▶ [Exercise]:
Please write out, exactly as given, every line of the entries below up to and including the line with "Zr 0 4.962 14.472".

***** Provided material *****

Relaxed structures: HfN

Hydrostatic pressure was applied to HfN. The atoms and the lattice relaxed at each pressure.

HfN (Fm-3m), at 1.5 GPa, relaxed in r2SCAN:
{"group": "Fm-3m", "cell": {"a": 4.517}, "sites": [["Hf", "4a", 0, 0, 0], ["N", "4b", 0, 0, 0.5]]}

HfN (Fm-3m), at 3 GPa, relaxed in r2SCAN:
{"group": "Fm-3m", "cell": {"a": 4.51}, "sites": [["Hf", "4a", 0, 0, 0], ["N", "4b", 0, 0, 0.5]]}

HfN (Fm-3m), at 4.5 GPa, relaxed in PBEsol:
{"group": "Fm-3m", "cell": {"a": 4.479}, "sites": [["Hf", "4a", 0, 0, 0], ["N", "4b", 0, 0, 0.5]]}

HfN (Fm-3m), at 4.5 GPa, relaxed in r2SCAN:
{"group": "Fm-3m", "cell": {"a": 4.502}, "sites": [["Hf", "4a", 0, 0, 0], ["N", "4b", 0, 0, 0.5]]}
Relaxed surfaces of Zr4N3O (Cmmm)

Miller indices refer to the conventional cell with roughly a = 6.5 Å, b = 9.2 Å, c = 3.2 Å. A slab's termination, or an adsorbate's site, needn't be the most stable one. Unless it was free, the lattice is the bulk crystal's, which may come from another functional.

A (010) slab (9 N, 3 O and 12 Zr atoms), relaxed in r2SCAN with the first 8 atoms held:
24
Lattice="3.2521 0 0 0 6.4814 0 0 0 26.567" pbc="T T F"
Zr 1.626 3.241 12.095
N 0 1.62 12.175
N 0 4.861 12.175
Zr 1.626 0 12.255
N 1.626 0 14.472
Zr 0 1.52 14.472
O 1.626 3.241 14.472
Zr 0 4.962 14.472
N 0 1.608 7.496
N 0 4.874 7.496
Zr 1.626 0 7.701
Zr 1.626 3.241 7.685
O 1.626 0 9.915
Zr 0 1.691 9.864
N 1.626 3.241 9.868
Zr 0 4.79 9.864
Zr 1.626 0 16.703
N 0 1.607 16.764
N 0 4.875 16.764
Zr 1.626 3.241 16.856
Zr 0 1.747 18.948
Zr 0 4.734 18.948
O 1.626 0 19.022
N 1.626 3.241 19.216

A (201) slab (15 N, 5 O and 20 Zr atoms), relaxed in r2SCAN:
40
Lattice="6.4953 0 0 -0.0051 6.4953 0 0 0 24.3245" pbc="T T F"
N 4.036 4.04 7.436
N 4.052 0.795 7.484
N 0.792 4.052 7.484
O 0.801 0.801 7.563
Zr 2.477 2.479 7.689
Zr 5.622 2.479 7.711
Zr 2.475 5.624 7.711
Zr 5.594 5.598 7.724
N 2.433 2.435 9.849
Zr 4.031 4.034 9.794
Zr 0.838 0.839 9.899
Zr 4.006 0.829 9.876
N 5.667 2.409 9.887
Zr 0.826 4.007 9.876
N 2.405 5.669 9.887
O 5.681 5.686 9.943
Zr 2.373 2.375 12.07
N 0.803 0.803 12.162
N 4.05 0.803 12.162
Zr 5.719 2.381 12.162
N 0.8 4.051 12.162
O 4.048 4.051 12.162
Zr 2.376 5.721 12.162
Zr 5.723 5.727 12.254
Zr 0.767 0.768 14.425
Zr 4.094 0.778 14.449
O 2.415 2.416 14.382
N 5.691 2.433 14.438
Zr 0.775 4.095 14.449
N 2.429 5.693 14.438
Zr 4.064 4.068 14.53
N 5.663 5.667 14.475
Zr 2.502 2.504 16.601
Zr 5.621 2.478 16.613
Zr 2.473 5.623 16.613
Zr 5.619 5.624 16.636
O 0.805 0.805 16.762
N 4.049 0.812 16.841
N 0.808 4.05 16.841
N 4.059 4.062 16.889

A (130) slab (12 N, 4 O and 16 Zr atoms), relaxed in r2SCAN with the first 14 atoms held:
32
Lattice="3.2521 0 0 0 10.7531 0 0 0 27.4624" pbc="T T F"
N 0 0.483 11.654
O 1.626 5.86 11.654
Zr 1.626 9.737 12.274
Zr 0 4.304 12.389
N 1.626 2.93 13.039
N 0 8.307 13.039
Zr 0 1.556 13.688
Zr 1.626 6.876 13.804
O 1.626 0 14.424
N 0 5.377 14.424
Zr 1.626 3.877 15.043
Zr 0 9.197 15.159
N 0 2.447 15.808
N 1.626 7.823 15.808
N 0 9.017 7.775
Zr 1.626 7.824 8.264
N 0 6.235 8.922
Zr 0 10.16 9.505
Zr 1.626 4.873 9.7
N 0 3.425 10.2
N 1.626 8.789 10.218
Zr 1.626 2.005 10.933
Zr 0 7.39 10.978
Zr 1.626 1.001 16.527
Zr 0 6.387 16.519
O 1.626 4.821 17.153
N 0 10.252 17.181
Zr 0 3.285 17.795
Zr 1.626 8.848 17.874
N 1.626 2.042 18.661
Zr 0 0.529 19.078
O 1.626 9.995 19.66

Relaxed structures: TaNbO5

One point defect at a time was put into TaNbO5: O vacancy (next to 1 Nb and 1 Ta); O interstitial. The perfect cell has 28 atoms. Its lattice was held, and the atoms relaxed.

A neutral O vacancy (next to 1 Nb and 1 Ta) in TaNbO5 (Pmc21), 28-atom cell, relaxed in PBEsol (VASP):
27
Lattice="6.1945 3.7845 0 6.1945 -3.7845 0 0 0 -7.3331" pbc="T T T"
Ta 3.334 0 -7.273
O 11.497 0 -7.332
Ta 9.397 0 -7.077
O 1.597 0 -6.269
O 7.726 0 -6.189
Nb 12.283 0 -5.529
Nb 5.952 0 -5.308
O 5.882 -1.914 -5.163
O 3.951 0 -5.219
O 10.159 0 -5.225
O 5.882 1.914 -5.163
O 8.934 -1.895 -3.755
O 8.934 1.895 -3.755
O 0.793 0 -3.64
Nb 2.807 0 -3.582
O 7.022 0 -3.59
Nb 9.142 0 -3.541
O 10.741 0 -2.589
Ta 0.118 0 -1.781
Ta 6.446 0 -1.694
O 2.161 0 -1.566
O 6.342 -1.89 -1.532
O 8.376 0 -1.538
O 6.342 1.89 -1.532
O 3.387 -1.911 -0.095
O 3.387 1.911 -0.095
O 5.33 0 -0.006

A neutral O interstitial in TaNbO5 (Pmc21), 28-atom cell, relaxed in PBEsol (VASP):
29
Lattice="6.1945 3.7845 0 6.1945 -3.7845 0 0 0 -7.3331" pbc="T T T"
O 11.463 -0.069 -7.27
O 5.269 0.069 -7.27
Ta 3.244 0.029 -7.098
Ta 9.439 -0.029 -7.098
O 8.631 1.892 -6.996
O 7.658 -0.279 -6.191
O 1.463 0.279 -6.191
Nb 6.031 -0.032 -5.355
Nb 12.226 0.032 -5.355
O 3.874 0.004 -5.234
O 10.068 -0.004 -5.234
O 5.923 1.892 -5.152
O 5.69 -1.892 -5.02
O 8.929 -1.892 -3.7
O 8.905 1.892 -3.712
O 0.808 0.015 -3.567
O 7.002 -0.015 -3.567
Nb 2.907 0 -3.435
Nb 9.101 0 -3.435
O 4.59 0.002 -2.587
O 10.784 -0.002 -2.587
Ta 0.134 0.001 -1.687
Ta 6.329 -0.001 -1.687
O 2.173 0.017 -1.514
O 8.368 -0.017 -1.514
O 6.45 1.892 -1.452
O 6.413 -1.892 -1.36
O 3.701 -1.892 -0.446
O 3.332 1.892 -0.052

*****

▶ [Task response]:
Relaxed structures: HfN

Hydrostatic pressure was applied to HfN. The atoms and the lattice relaxed at each pressure.

HfN (Fm-3m), at 1.5 GPa, relaxed in r2SCAN:
{"group": "Fm-3m", "cell": {"a": 4.517}, "sites": [["Hf", "4a", 0, 0, 0], ["N", "4b", 0, 0, 0.5]]}

HfN (Fm-3m), at 3 GPa, relaxed in r2SCAN:
{"group": "Fm-3m", "cell": {"a": 4.51}, "sites": [["Hf", "4a", 0, 0, 0], ["N", "4b", 0, 0, 0.5]]}

HfN (Fm-3m), at 4.5 GPa, relaxed in PBEsol:
{"group": "Fm-3m", "cell": {"a": 4.479}, "sites": [["Hf", "4a", 0, 0, 0], ["N", "4b", 0, 0, 0.5]]}

HfN (Fm-3m), at 4.5 GPa, relaxed in r2SCAN:
{"group": "Fm-3m", "cell": {"a": 4.502}, "sites": [["Hf", "4a", 0, 0, 0], ["N", "4b", 0, 0, 0.5]]}
Relaxed surfaces of Zr4N3O (Cmmm)

Miller indices refer to the conventional cell with roughly a = 6.5 Å, b = 9.2 Å, c = 3.2 Å. A slab's termination, or an adsorbate's site, needn't be the most stable one. Unless it was free, the lattice is the bulk crystal's, which may come from another functional.

A (010) slab (9 N, 3 O and 12 Zr atoms), relaxed in r2SCAN with the first 8 atoms held:
24
Lattice="3.2521 0 0 0 6.4814 0 0 0 26.567" pbc="T T F"
Zr 1.626 3.241 12.095
N 0 1.62 12.175
N 0 4.861 12.175
Zr 1.626 0 12.255
N 1.626 0 14.472
Zr 0 1.52 14.472
O 1.626 3.241 14.472
Zr 0 4.962 14.472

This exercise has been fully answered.